The CEO and cofounder of Boxed shared his entrepreneurial journey
April 2021–Innovative New Jersey entrepreneur Chieh Huang joined Drew University students to share his experiences building Boxed, a national warehouse delivery service with state-of-the-art fulfillment centers and automation robots.
Throughout the semester, students from the business studies class “The Work of Innovation: Creating Organizations that Solve Problems” have been developing an early-stage company idea from concept through a completed pitch deck, and learning about the entrepreneurship ecosystem from top to bottom by studying a wide variety of companies.
The students got to learn about one particular business model right from the source, as Huang provided students with insight into his entrepreneurial journey, which he outlined in four chapters.
Chapter 1: “Operationally Hard. Managerially Easy.”
Huang’s first chapter began with four friends in his parents’ garage in Edison, NJ. Moving boxes, packing products, and figuring out logistics from a garage-turned-fulfillment center was challenging, but managing the team was relatively easy because he relied on friends and could call on all hands any time of day.
The business started to get a few orders, but there were days when the startup received none.
“Every person, every company, every career has a moment, a spark,” said Huang, who offered to connect with students, particularly those looking towards entrepreneurial careers, via LinkedIn.
“And it’s up to you to take advantage of that spark.”

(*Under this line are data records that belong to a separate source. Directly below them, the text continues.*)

These calculated values have been blurred a little, so none is exact

| crystal | case | functional | remark | transition level above valence band (-2/-3) [eV] |
|---|---|---|---|---|
| monoclinic HfO2 | one W atom in place of a host Hf atom with one Si atom in place of a host Hf atom as its nearest neighbour | approximate HSE06 | some electrons of Si_Hf–W_Hf(-3) may be the host's own | 5.08 |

Estimated by a model fitted to DFT

2H-MoS₂, interstitial Be adjacent to a substitutional Ca impurity at the Mo site by ML-predicted HSE06 -> pairing energy (> 0 is attractive) for EF at the CBM 1.33 eV
wurtzite GaN (space group P6₃mc, no. 186), missing Ga atom adjacent to a substitutional Nb impurity at the Ga site by estimated HSE06 (remark: shallow levels aren't counted) -> ε(-/2-) − Ev 3.12 eV
baddeleyite (ZrO₂), interstitial Cr adjacent to a substitutional Ca impurity at the Zr site by ML-estimated HSE06 (remark: shallow levels aren't counted) -> ε(2-/3-) − Ev 5.16 eV
β-Ga₂O₃ (space group C2/m, no. 12), vacancy-assisted diffusion of substitutional As on O sites, charge state -1 by ML-r2SCAN -> migration barrier 3.76 eV
α-Al₂O₃, interstitial F adjacent to a substitutional Ti impurity at the Al site by ML-estimated HSE06 -> pairing energy (> 0 is attractive) for (Ti_Al–Fᵢ)• formed from Ti_Al• + Fᵢ× 0.32 eV
C (space group Fd3̄m, no. 227), substitutional P adjacent to substitutional In by ML-HSE06 -> pairing energy (> 0 is attractive) for (In_C–P_C)× formed from In_C′ + P_C• -0.55 eV
alpha-quartz SiO₂, interstitial O adjacent to interstitial C by ML-HSE06 -> pairing energy (> 0 is attractive) for (Cᵢ–Oᵢ)•• formed from Cᵢ•• + Oᵢ× 1.98 eV
HfZrO4 (space group Pc), Na on Zr's site next to Ta on Zr's site, an ordered alloy by ML-estimated HSE06 -> pairing energy (> 0 is attractive) for (Na_Zr–Ta_Zr)′′ formed from Na_Zr′′′ + Ta_Zr• 0.63 eV
zinc-blende GaAs (space group F4̄3m, no. 216), Biᵢ diffusion, charge state +3 by estimated HSE06 -> migration barrier 1.55 eV
hcp Co (space group P6₃/mmc, no. 194), vacancy-assisted diffusion of substitutional F on Co sites by ML-predicted r2SCAN -> migration barrier 0.75 eV
zircon-type HfSiO₄, substitutional Br impurity at the O site adjacent to a substitutional Al impurity at the Hf site by ML-predicted HSE06 (remark: shallow levels aren't counted) -> Ec − ε(+/0) 6.37 eV
zinc-blende GaP (space group F4̄3m, no. 216), Mnᵢ diffusion, charge state +1 by estimated r2SCAN -> migration barrier 0.56 eV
Machine-learning estimates, not calculations

SnO$_2$(101) (P4$_2$/mnm) on top of CaGa$_4$O$_7$(100) (C2/c); ML-estimated r2SCAN+rVV10; interface separation energy 2.2 J m-2
film of CuAu(101) on Nb$_2$C(01$\bar{1}$2); ML-estimated r2SCAN+rVV10 (remark: this method has passed no lab check, and failed one on pairs that react); work of interfacial separation per unit area 3.1 J m-2
P63/mmc Co(10-10) on Pnma BaCO3(001); ML-estimated r2SCAN+rVV10 (remark: this method failed a lab check: work of separation); interface separation energy 0.5 J m-2
Cu$_3$PSe$_4$(110) (Pmn2$_1$) on top of AlN(10$\bar{1}$0) (P6$_3$mc); ML-estimated r2SCAN+rVV10; interface separation energy 0.9 J m-2
Pt$_2$Ge$_3$(100) (Pnma) on top of ZnGeN$_2$(100) (Pna2$_1$); ML-estimated r2SCAN+rVV10 (remark: this method failed a lab check: work of separation); interface separation energy 2.1 J m-2
SrMg(111) (Pm$\bar{3}$m) on top of Na(100) (Im$\bar{3}$m); ML-estimated r2SCAN+rVV10; interface separation energy 0.7 J m-2
AgCuS(001) (Cmcm) on top of La$_3$TaO$_7$(110) (Cmcm); ML-estimated r2SCAN+rVV10; interface separation energy 1.2 J m-2
Be(0001) on O-ended PtCoO2(0001) (delafossite structure); ML-estimated r2SCAN+rVV10 (remark: this method has passed no lab check, and failed one on pairs that react); work of interfacial separation per unit area 3.9 J m-2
Machine-learning estimates, not calculations

film of Ta5Ge3(110) [I4/mcm] on InTaO4(010) [P2/c] by ML-estimated r2SCAN+rVV10 (remark: this method failed a lab check: work of separation) → work per unit area to separate the interface into two free surfaces 2.65 J/m^2
film of HfN(100) [Fm-3m] on Bi4Te3(01-15) [R-3m] by ML-estimated r2SCAN+rVV10 (remark: this method failed a lab check: work of separation) → work per unit area to separate the interface into two free surfaces 1.4 J/m^2
film of LaNi2(100) [Fd-3m] on Ru4Si3(001) [Pnma] by ML-estimated r2SCAN+rVV10 → work per unit area to separate the interface into two free surfaces 3.46 J/m^2
film of BeTe(111)A [F-43m] on InVO4(010) [Cmcm] by ML-estimated r2SCAN+rVV10 → work per unit area to separate the interface into two free surfaces 1.55 J/m^2
P63/mmc Ti(10-11) on Fd-3m Si(111) by ML-estimated r2SCAN+rVV10 (remark: this method failed a lab check: work of separation) → work per unit area to separate the interface into two free surfaces 3.81 J/m^2
La(001)/rhenium diboride-structured ReB2(10−10) interface by ML-estimated r2SCAN+rVV10 (remark: this method has passed no lab check, and failed one on pairs that react) → reversible work per unit area to separate the interface into two free surfaces 3.31 J/m^2
Cu3Au(111) on YOF(0001) (rhombohedral oxyfluoride structure) by ML-estimated r2SCAN+rVV10 (remark: this method failed a lab check: a work of adhesion's change between two substrates) → reversible work per unit area to separate the interface into two free surfaces 0.42 J/m^2
film of SrSn(010) [Cmcm] on AlAs(110) [F-43m] by ML-estimated r2SCAN+rVV10 (remark: this method failed a lab check: work of separation) → work per unit area to separate the interface into two free surfaces 0.68 J/m^2
film of Ti5Al2C3(0001) [R-3m] on BiVO4(010) [Pbcn] by ML-estimated r2SCAN+rVV10 (remark: this method failed a lab check: work of separation) → work per unit area to separate the interface into two free surfaces 3.64 J/m^2
film of Al(111) [Fm-3m] on NdS(100) [Fm-3m] by ML-estimated r2SCAN+rVV10 → work per unit area to separate the interface into two free surfaces 1.23 J/m^2
R-3c InF3(01-12) on Fm-3m SrCl2(111) by ML-estimated r2SCAN+rVV10 → work per unit area to separate the interface into two free surfaces 0.8 J/m^2
film of BaSnO3(100) [Pm-3m] on KAuO2(010) [Pmmm] by ML-estimated r2SCAN+rVV10 → work per unit area to separate the interface into two free surfaces 0.66 J/m^2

Surrogate-model predictions

* HfO2 (Pca21), B on Hf's site next to Te on O's site: ML-estimated HSE06 Eb for B_Hf′ + Te_O^{×} → (B_Hf-Te_O)′ (energy cost of separating the pair) 2.22 eV
* monoclinic gallia, Se atom occupying an O lattice site next to a Sn atom occupying a Ga lattice site (SeO–SnGa): surrogate HSE06 Eb for Se_O^{••} + Sn_Ga^{•} → (Se_O-Sn_Ga)^{•••} (energy cost of separating the pair) -1.04 eV
* HZO (Pc), Ba atom occupying a Hf lattice site next to a La atom occupying a Hf lattice site (BaHf–LaHf), alloy in an ordered configuration: estimated HSE06 Eb for EF = Ev + Eg/2 (energy cost of separating the pair) -0.17 eV
* theta-Al2O3 (C2/m), Si on Al's site next to Si on Al's site: ML-predicted HSE06 Eb for Si_Al′ + Si_Al^{•} → (Si_Al-Si_Al)^{×} (energy cost of separating the pair) 0.94 eV
* rhombohedral lanthanum aluminum oxide, Si atom occupying an O lattice site next to a N interstitial defect (Si_O–N_i): ML-estimated HSE06 Eb for Si_O^{••••••} + N_i^{•} → (Si_O-N_i)^{•••••••} (energy cost of separating the pair) 0.39 eV
* monoclinic zirconium oxide, Ca atom occupying a Zr lattice site next to a Hf atom occupying a Zr lattice site (CaZr–HfZr): estimated HSE06 Eb for Ca_Zr′′ + Hf_Zr^{×} → (Ca_Zr-Hf_Zr)′′ (energy cost of separating the pair) 0.02 eV
* C (Fd-3m), Sc on C's site next to Se on C's site: ML-estimated HSE06 Eb for Sc_C′ + Se_C^{•} → (Sc_C-Se_C)^{×} (energy cost of separating the pair) 1.9 eV
* cubic boron nitride, S atom occupying a N lattice site next to a Li interstitial defect (S_N–Li_i): ML-estimated HSE06 Eb for EF = Ev + Eg/2 (energy cost of separating the pair) -0.92 eV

For Boxed, that moment was a mention by the Today Show‘s Kathie Lee & Hoda. After the segment aired, Boxed’s order queue was nonstop.
Chapter 2: “Operationally Really Hard. Managerially Hard.”
After the Today Show mention, the Boxed team had too many orders to manage out of a garage and built its own fulfillment centers. The company grew to include employees and facilities all over the country. The newest centers have autonomous vehicles built by in-house hardware engineers and have replaced miles of conveyor belts. Core to the Boxed operating philosophy is Huang’s view of how customers see value.
“The value equation is shifting,” he said.
“It’s no longer just about price. It’s about convenience and brand as well.”
Chapter 3: “Operationally Not as Bad. Managerially Hard as Hell.”
The penultimate stage occurred when Boxed began to hire professionals who had been in the industry for decades and could help run the company operationally. Managerially, Huang explained his current struggle to know everyone in the company while simultaneously juggling the big-picture issues that land on his desk that no one else can solve.
Boxed’s evolution has included harnessing the brand to take a stand on issues of importance to its customers and staff, ranging from the Pink Tax charged on feminine products not classified as necessities, to retaining staff even after automating fulfillment centers. When deciding which initiatives to address, Huang explained that the team thinks first about whether the cause is important and worthy, and then whether the cause overlaps with what Boxed does as a business. If there is overlap, the cause is one that Boxed will consider.
"If it’s interesting to you, get moving."
Chapter 4: “Not Yet Written.”
Huang plans to be less involved operationally, but managerially hopes to take the company to the next level. His vision is to make Boxed “the best basket-building service in the world.”
Huang imparted important lessons to the business students listening in, and outlined the two main approaches to starting a company. Entrepreneurs can start in a niche industry that no one has ventured into, allowing for great opportunity and a slow and steady building process, or they can wade into a massive industry where multiple outfits can be billion-dollar companies within the industry.
Huang’s journey with Boxed provided students with a solid example of the latter path.
Throughout his discussion and during the question and answer portion of the talk, Huang emphasized the lack of a defined path in an entrepreneurial journey. In a final word to the students, Huang gave some advice.
“The constant reshuffling of the deck of new and destructive technologies makes it so that we live in a world where no one knows what the future is going to hold,” he said.
“You’re in as good of a position as I am to actually build technologies and build companies to take advantage of the future and these trends. So, if it’s interesting to you, get moving.”